[virtmach] Your VM

Thomas Fjellstrom virtmach@iecc.com
Tue, 29 May 2001 03:29:45 -0600

MickaŽl Pointier wrote:
> > I know you asked for every body elses ideas but the VM that
> > I made seems slow to me when thinking of the average number
> > of instructions per second that my VM does (600,000-800,000) but
> > after writing a small graphics demo (blits, putpixles,
> > textout, clear_to_color) it turns out that the VM is more
> > than fast enough to do what I need.
> Of course, if the script code is only used to sequence very high
> level/cpu intensive functions like those 2D treatments you're talking
> about, then the script code will almost not beeing visible on a profiling
> evaluation of the code :)

But if I compare this VM code:

MOVL %AC, 10000000
LOOP noop_loop

to this C code:

{ volatile int i=10000000; while(i--); }

the C code finishes in a few nano seconds, while
the VM code takes 5 seconds (at 2 million IPS)

speedy ;)

> > It only has 46 instructions
> What kind of instructions, does it look like say 6502 processor kind
> of instructions ? (load, store, shift left or right, and so on).

Sort of looks like the x86...
in short: (all are 'OP dest ?[, src]?', dest == mem/register
           src = mem/register/literal value)
          (dest and src can be modified by an ST prefix which
           makes the value a index into the stack)
MOV dest, src
ADD dest, src
SUB dest, src
MOD dest, src
DIV dest, src
SHL dest
SHR dest
LOR dest, src (logical or, ||)
LAND dest, src (logical and, &&)
PUSH src
POP dest
CALL src (call vm func)
CMP src, src
JLE src (jump if <=)
JGE src (jump if >=)
JL src (jump if <)
JG src (jump if >)
JE src (jump if ==)
JNE src (jump if !=)
JMP src (unconditional jump to 'src')
... (etc...)
INT src (call a native function, no return value)
CALLEX src (call a native function,
            ret value placed in %R register)
DUMP (dumps registers and flags to stdout in readable form)
HLT (halts the vm)

> > (so far), 36 (32bit) general registers where each byte, and
> > short (16bit) can be individualy accessed,
> Interesting, like accessing AL or AH on x86 registers ? (except you
> can do it for the upper part of EAX too :)

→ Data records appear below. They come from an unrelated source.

Crystal record: Cs2Cd2Br3Cl3 (R-3m)

Cs2Cd2Br3Cl3 was built from CsCdCl3 (Pm-3m) by making a 1 + 1 superlattice of Cl and Br (111) planes.

How was it computed?
The geometry is from r2SCAN (VASP, 450 eV cutoff) under symmetry constraints. Single-point runs followed with the hybrid HSE06@PBE (GPAW). Values from PBEsol (VASP) follow a separate relaxation.

Computing times, on virtual CPUs of a shared Intel Xeon server
Method | k-points | One run
r2SCAN (VASP) | 5×5×5 | not given
r2SCAN (GPAW) | 5×5×5 | 13 min on 8 CPUs
PBEsol (VASP) | 5×5×5 | not given
TPSS (Quantum ESPRESSO) | 5×5×5 | not given
HSE06@PBE (GPAW) | 3×3×3 | 2.7 min on 4 CPUs
One run is the wall time to compute the 10-atom cell from scratch, at fixed geometry with those k-points, plus any analysis of its bands, orbitals and charges, which differs between methods.

The formation energy's elemental references include the Br2 molecule.

Where are the atoms?
The crystal is trigonal (R-3m). Its primitive cell in extended XYZ format, in Å:
10
Lattice="3.8231 -6.6217 0 -3.8231 -6.6217 0 3.8231 2.2072 -6.2358" pbc="T T T"
Br -1.912 -3.311 0
Br 1.912 -3.311 0
Br 0 -6.622 0
Cl 1.912 -5.518 -3.118
Cl 1.912 1.104 -3.118
Cl 0 -2.207 -3.118
Cd 3.823 -6.622 -4.569
Cd 0 -4.415 -1.667
Cs 0 0 0
Cs 3.823 -2.207 -3.118

Cd has 3 Br at 2.77 and 3 Cl at 2.64 Å.

What does the calculation predict?
Property | r2SCAN | HSE06@PBE | PBEsol
Band gap (eV) | 1.67 | 2.13 | 0.97
Formation energy (eV/atom) | −1.670 | n/a | −1.445
Volume per atom (Å³) | 31.57 | n/a | 30.61
Bulk modulus (GPa) | n/a | n/a | 32
Harmonic-mean electron mass (m_e) | 0.224 | n/a | 0.182
Harmonic-mean hole mass (m_e) | 0.72 | n/a | 0.54

In r2SCAN the gap is direct in this ordered cell; the valence edge is mainly Br p; the conduction edge is mainly Cd s.

What is known of its stability?
At 0 K, PBEsol finds a vibration that is very soft or unstable.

this is how you would move the literal integer value '32' into
register %AA : MOVL %AA, 32
and here is how you can move the same value to
the lower 16bits: MOVL %AASW1, 32
(change the 'S' to a 'U' for unsigned)
or the lowest 8bits: MOVL %AASB3, 32

(at least you can using the assembler that
 I wrote for it so I didn't have to twiddle
 bits till I went crazy...)

> > a stack pointer
> > register, a RET (return value, for functions) register,
> Does it support local variables ? Can you access any value
> directly from memory/stack, or should you load it into one
> of your 36 general registers first ?

you can access any point in the stack and memory at any time...

> > native code can be called from the VM,
> Seems obvious, since it's the only way to be able to access the
> core system functionalities, librairies, and such.
> > and VM code can be called by native code.
> Interesting. How do you "declare" to the code that a particular
> piece (function) of VM code exists, how do you handle parameters
> exchange between VM code and native code ?

Very carefully. You have to know how to call the VM func
before even trying. (or the stack could get seriously

> > This VM is one that I'll be using in a game I've
> > been planning, it will also be running code generated
> > by a higher level language compiler that I'm close
> > to completing. I do belive It will be fast enough.
> > Now I have a question: does any one know for sure
> > if an array of function pointers is faster than
> > a switch case?
> >From experience it depends both of the CPU type and
> quality of the compiler.
> For instance, it looks like Rx000 processors (mips core)
> have trouble to keep their cache state if you jump from
> a memory loaded adress. It results in a lot of clock cycles
> wasted because the branch prediction is broken. So it's
> better when you have very few cases to use many IF
> statements.
> For the switch, in general is a good idea to have values
> that follow in memory. With some (good) compilers, the
> code will be a computed jump on some other it will be a
> very long list of "IF not value then jump after"...
> But typically on a PC, using pointer tables (like in virtual
> function tables in C++) will almost never lead to bad
> performances. You have to consider too that the pointer
> list requires a good data cache, while the if based methods
> makes use of the code cache. Depending of the size of the
> executed code, and of the amount of data you manipulate
> it can be wise to use one or the other method !
> If you move a lot of data, there are risks for your data cache
> to be trashed => better use if based method :)
> Hope it helps

Thanks. It probably will :)

"Computer programmers don't byte, they nybble a bit."